▶ [ACTIVITY]: Which four values, each with its name, does the forum post on sampling plans give as the basis for the sample size of 120 and the acceptance number of 3?

Gents, thanks for breathing some life back into the thread haha. I'd like your advice on a certain situation I'm facing right now in my project. I have a lot of 821 units, but I don't know whether to follow the binomial method or hypergeometric method to develop a single sampling plan.

If I were to use the binomial, lot size would have no bearing and from the Larson Nomogram I would get a sample size of 120, with an acceptance number of 3. This is based on an AQL of 1%, RQL/LTPD/UQL/LQ of 6%, alpha of 0.05 and beta of 0.1 (these 4 values I have obtained based on discussions with the company I'm involved with - the consumers in this case, as well as the producers who have supplied us with this lot). However, this 120 makes up about 15% of the total lot size (821 units), and so the condition based on which I should use the binomial approximation would not be satisfied (N must be at least 10 times greater than n).

Moreover, since this is an isolated lot (not continuous process), it makes more sense to use the hypergeometric method from what I've read. Now, I have a problem which Steve has tried to help me out with. There is no concrete/obvious method for calculating the size of the sample I should take based on the hypergeometric distribution. Steve's excel file indicated that I should sample 465 units for a lot size of 821 units, and take the acceptance number = 0. But what is this based on? I have to reference some sort of formula or method I use in obtaining this value since this is my graduation project after all. Can anyone point me to any literature on this?

Also, if I do use this method (hypergeometric), does the acceptance number have to be 0? If not, how should I calculate it? A c=0 value works in my project's favor actually, but is it always 0 if the hypergeometric distribution is used? I read that c=0 plans are based on the hypergeometric, but these plans use an AQL table to determine the lot size. After checking the AQL table, I saw that based on a 1% AQL I would get a sample size of 34 for a lot of 821 units, not a sample size of 465 as was calculated in Steve's sheet.

As you can see, the issue is real hazy and there are a lot of question marks on this.

Lastly, how does 1 develop a double sampling plan based on a finite lot (hypergeometric distribution)? 99% of the literature I've read about this uses the binomial by default, but as I've explained, my case keeps pointing to me using the hypergeometric instead. Any advice/literature/points on this issue?

As always, ANY input would be helpful!

Thanks guys

▶ [SOURCE MATERIAL]:
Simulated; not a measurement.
{"formula": "HfZrCuZn", "space_group": "F-43m", "property": "plasma frequency and Fermi velocity", "method": {"name": "r²SCAN", "program": "The DFT code and BoltzTraP2 26.3.1", "known_error": "In our tests on 28 metals, its plasma frequencies missed the measured ones by 13% in the median and were mostly too high, most of all in the magnets Fe and FeSn, at 1.7 and 2.6 times the measured."}, "notes": ["BoltzTraP2 interpolated the bands from 356 irreducible k-points. The sums over the Fermi surface are at 300 K, without spin–orbit coupling, averaged over magnetic domains. The plasma frequency is Drude's, unscreened. All electrons are taken to have one mean free path λ, which isn't calculated. Correlations that make electrons heavier are left out.", "These are the figures of the magnetic order that is given, and can change much with that order."], "caution": "The crystal's structure or ground state is in some doubt; see the notes after the results.", "values": {"plasma_frequency_eV": 3.33, "rms_fermi_velocity_1e5_m_per_s": 3.06, "resistivity_times_mean_free_path_1e-16_ohm_m2": 14.6}, "structure": {"cell": {"a": 6.555}, "sites": [["Hf", "4a", 0, 0, 0], ["Zr", "4b", 0.5, 0.5, 0.5], ["Cu", "4c", 0.25, 0.25, 0.25], ["Zn", "4d", 0.75, 0.75, 0.75]], "relaxed_in": "r²SCAN", "starting_structure": "a calculated one from the Alexandria database"}, "ground_state": {"method": "r²SCAN", "program": "dft", "energy_above_hull_meV_per_atom": 89, "magnetic_order": "antiferromagnetic", "kind_of_order_is_decided_in_this_method": false}, "notes_on_the_results": {"notes": ["On their own k-mesh, these sums have 0.80 states per eV and atom at the Fermi level.", "The remaining notes are on the crystal's structure and ground state.", "The magnetic order is undecided, since the lowest states are too close to rank with confidence. DFT often gives a metal weak moments that the real one lacks, so this one's may not be real.", "In its magnetic order, a distortion strains the crystal by up to 0.7%, which is averaged out in the structure that is given."]}, "run_times": {"this_property": ["r²SCAN single point with band energies, 5 runs (8 atoms, 1,372 k-points, spin-polarised): from 38 s (bands at 60 k-points) to 85 s (bands at 320 k-points) on 16 vCPUs (Intel Xeon), summing to 5.5 min.", "BoltzTraP2, band interpolation and Boltzmann transport, 3 runs (8 atoms): from 5 s (12 bands, 60 irreducible k-points) to 5 s (16 bands, 356 irreducible k-points) on 4 vCPUs (AMD EPYC), summing to 15 s.", "Together these used 89 vCPU-minutes."]}}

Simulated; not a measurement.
{"formula": "AgAlSeS", "space_group": "Cc", "property": "surface energy and band edges", "of": {"face": "(0 1 0)", "termination": "AgSe, with Al at 0.17 Å beneath it as cut"}, "method": {"name": "r²SCAN on a slab, with HSE06 for the band edges that are marked so", "program": "dft", "known_error": "In our tests on ten faces, ionisation energies were on average 0.4 eV off in HSE06 and 0.8 in r²SCAN, and up to 1.1 and 1.7 too low (MgO), and seven faces' affinities 0.3 and 0.4 eV off on average, and up to 0.9 and 1.2; the surface energy is untested."}, "notes": ["The cut breaks 4.5 Ag–S (2.55 Å) and 4.5 Al–Se (2.39 Å) bonds per nm², for the two new faces together.", "The slab is bare and stoichiometric. A learned potential (PET-OMat) chose its cut and starting positions, from which r²SCAN relaxed it, with its middle held. A reconstruction may have been missed.", "The remaining notes are on the crystal's structure and ground state.", "r²SCAN puts Cu's and Ag's filled d levels too high, so such a compound's gap is typically 0.6 to 1.1 eV too narrow, and can close."], "structure": {"cell": {"a": 8.291, "b": 8.303, "c": 6.677, "beta": 127.36}, "sites": [["Ag", "4a", 0, 0.1414, 0], ["Al", "4a", 0.016, 0.3799, 0.5011], ["Se", "4a", 0.1545, 0.1399, 0.747], ["S", "4a", 0.1173, 0.4013, 0.2543]], "relaxed_in": "r²SCAN", "starting_structure": "a calculated one, made by putting other elements into a structure from the Materials Project or the Crystallography Open Database and relaxing it with the learned potential PET-OMat", "slab": {"atoms": 40, "thickness_A": 20.8, "surface_cell": {"a": 6.68, "b": 6.79, "gamma": 104.0}}}, "values": {"surface_energy_J_per_m2": 0.47, "ionisation_energy_eV": 6.13, "electron_affinity_eV": 4.01, "ionisation_energy_hse06_eV": 6.56, "electron_affinity_hse06_eV": 3.87, "gap_at_face_eV": 2.12, "tensile_surface_stress_averaged_over_directions_N_per_m": 0.5, "outer_atoms_move_out_from_slab_middle_A": {"Se": 0.45, "Ag": -0.58}}, "ground_state": {"method": "r²SCAN", "program": "dft", "energy_above_hull_meV_per_atom": 4, "magnetic_order": "none"}, "notes_on_the_results": {"notes": ["Another cut of this face gives 0.51 J/m²."]}, "run_times": {"this_property": ["The learned potential PET-OMat, first guess at the structure, which DFT may not use (8 atoms): 9 s on 4 vCPUs (Intel Xeon).", "The learned potential PET-OMat, screening and relaxations of candidate slabs, 3 runs (at most 128 atoms): from 69 s (1 face) to 5.1 min (13 faces) on 16 vCPUs (AMD EPYC), summing to 7.5 min.", "r²SCAN single point, 14 runs (cell with vacuum): from 15 s (24 atoms, 12 k-points) to 31 s (32 atoms, 12 k-points) on 16 vCPUs (AMD EPYC), summing to 5.0 min.", "r²SCAN single point, 11 runs: from 11 s (8 atoms, 54 k-points) to 49 s (24 atoms, 9 k-points, cell with vacuum) on 4 vCPUs (AMD EPYC), summing to 4.7 min.", "r²SCAN relaxation in a fixed cell, 12 runs (9 k-points, cell with vacuum): from 18 s (24 atoms, 5 steps) to 43 s (32 atoms, 6 steps) on 16 vCPUs (AMD EPYC), summing to 5.7 min.", "r²SCAN single point with band energies, 6 runs (cell with vacuum): from 60 s (40 atoms, 9 k-points, bands at 20 k-points) to 69 s (32 atoms, 12 k-points, bands at 29 k-points) on 16 vCPUs (AMD EPYC), summing to 6.4 min.", "r²SCAN single point with band energies, 2 runs (8 atoms, bands at 1 k-point): 7 s (45 k-points) and 10 s (60 k-points) on 4 vCPUs (AMD EPYC).", "HSE06 single point with band energies (8 atoms, 60 k-points, bands at 3 k-points): 26 s on 16 vCPUs (AMD EPYC).", "HSE06 single point, 6 runs (24 atoms, cell with vacuum): from 2.8 min (4 k-points) to 4.9 min (6 k-points) on 16 vCPUs (AMD EPYC), summing to 25 min.", "Together these used 14 vCPU-hours.", "These runs were for 6 cuts of its faces together."]}}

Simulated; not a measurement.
{"formula": "SrBi3", "space_group": "Pm-3m", "property": "surface energy and work function", "of": {"face": "(1 0 0)", "termination": "half a plane of Bi, with SrBi at 2.51 Å beneath it as cut"}, "method": {"name": "r²SCAN+rVV10 on a slab", "program": "dft", "known_error": "In our r²SCAN tests, work functions were 0.2 eV too low on average and up to 0.7 (37 faces of 16 crystals), and five elements' mean surface energies within 21% of measurement; compounds' are untested."}, "notes": ["The surface stress is rough: in our test on one face of a metal, it went from 0.8 to 1.9 N/m with the mesh and the thickness.", "The cut leaves half of one plane on each side, and a face that ends in a whole plane can have very different values.", "The cut breaks 23.8 Bi–Bi (3.55 Å) and 15.9 Sr–Bi (3.55 Å) bonds per nm², for the two new faces together.", "The slab is bare and stoichiometric. A learned potential (PET-OMat) chose its cut and starting positions, from which r²SCAN+rVV10 relaxed it. A reconstruction may have been missed, and no other thickness was tried.", "The values leave out spin–orbit coupling."], "values": {"surface_energy_J_per_m2": 0.58, "work_function_eV": 4.12, "tensile_surface_stress_averaged_over_directions_N_per_m": 0.9, "outer_atoms_move_out_from_slab_middle_A": {"Bi": -0.19}}, "structure": {"cell": {"a": 5.019}, "sites": [["Sr", "1a", 0, 0, 0], ["Bi", "3c", 0, 0.5, 0.5]], "relaxed_in": "r²SCAN+rVV10", "starting_structure": "a calculated one from the Materials Project", "slab": {"atoms": 24, "thickness_A": 15.1, "surface_cell": {"a": 7.1, "b": 7.1, "gamma": 90.0}}}, "ground_state": {"method": "r²SCAN+rVV10", "program": "dft", "energy_above_hull_meV_per_atom": 35, "magnetic_order": "none"}, "notes_on_the_results": {"notes": ["Another cut of this face gives 0.64 J/m², as the mean of its two sides."]}, "run_times": {"this_property": ["The learned potential PET-OMat, first guess at the structure, which DFT may not use (4 atoms): 12 s on 4 vCPUs (AMD EPYC).", "The learned potential PET-OMat, screening and relaxations of candidate slabs, 3 runs (at most 112 atoms): from 21 s (1 face) to 64 s (9 faces) on 16 vCPUs, summing to 2.2 min.", "r²SCAN+rVV10 relaxation in a fixed cell, 6 runs (cell with vacuum): from 14 s (20 atoms, 36 k-points, 4 steps) to 89 s (32 atoms, 24 k-points, 7 steps) on 16 vCPUs (AMD EPYC), summing to 4.1 min.", "r²SCAN+rVV10 single point, 8 runs: from 9 s (8 atoms, 832 k-points) to 79 s (32 atoms, 48 k-points, cell with vacuum) on 16 vCPUs (AMD EPYC), summing to 5.1 min.", "r²SCAN+rVV10 single point, 3 runs (4 atoms): from 16 s (1,573 k-points) to 37 s (1,672 k-points) on 4 vCPUs (AMD EPYC), summing to 88 s.", "Together these used 3.1 vCPU-hours.", "These runs were for 6 cuts of its faces together."]}}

▶ [REPLY]:
- AQL: 1%
- RQL/LTPD/UQL/LQ: 6%
- alpha: 0.05
- beta: 0.1